• Task instructions
Pick out each line below containing "copper".

• Records provided

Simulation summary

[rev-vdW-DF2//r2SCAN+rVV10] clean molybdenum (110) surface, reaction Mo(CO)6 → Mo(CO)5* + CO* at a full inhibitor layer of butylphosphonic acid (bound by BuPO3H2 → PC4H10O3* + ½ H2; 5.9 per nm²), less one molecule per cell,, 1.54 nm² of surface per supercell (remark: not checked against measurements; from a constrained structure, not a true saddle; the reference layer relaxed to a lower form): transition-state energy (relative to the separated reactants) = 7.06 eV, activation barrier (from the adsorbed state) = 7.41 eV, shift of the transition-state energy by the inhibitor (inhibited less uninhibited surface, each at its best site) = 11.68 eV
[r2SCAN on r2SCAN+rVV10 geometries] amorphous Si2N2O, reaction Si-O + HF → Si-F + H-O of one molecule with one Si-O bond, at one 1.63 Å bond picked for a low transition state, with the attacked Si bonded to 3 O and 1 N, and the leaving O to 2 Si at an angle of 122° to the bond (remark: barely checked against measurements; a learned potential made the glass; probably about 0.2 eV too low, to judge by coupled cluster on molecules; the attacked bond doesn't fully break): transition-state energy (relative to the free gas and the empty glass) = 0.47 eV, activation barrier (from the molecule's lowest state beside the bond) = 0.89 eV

* * *

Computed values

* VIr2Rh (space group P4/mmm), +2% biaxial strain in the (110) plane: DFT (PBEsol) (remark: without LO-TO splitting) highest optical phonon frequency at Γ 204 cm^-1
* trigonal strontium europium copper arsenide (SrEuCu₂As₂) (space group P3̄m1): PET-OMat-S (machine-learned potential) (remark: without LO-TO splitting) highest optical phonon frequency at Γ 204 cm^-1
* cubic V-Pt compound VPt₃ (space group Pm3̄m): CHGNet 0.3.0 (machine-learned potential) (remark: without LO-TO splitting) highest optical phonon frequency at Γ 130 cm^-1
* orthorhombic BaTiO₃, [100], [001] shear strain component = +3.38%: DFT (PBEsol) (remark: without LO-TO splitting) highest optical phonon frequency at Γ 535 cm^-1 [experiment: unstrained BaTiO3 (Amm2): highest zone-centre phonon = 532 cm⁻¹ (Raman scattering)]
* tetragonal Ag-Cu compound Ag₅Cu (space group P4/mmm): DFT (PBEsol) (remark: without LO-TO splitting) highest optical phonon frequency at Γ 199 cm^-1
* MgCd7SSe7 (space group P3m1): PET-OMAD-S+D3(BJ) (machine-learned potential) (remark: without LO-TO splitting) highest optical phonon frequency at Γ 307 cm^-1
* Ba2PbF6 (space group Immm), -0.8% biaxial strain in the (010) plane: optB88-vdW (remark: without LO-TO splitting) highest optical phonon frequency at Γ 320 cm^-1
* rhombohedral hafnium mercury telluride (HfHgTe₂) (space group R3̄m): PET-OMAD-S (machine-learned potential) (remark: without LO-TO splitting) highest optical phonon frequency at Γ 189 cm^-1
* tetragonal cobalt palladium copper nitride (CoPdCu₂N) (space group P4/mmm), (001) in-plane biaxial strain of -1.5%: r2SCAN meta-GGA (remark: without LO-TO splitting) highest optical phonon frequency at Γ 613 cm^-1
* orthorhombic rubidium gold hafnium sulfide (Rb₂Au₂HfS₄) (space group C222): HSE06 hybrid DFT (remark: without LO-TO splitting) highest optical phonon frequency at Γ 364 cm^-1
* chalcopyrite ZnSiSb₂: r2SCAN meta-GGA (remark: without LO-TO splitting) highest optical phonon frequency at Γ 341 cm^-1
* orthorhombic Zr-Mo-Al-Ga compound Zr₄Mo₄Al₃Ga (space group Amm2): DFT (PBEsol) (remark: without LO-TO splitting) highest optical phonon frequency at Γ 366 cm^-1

• Answer for the task
* trigonal strontium europium copper arsenide (SrEuCu₂As₂) (space group P3̄m1): PET-OMat-S (machine-learned potential) (remark: without LO-TO splitting) highest optical phonon frequency at Γ 204 cm^-1
* tetragonal cobalt palladium copper nitride (CoPdCu₂N) (space group P4/mmm), (001) in-plane biaxial strain of -1.5%: r2SCAN meta-GGA (remark: without LO-TO splitting) highest optical phonon frequency at Γ 613 cm^-1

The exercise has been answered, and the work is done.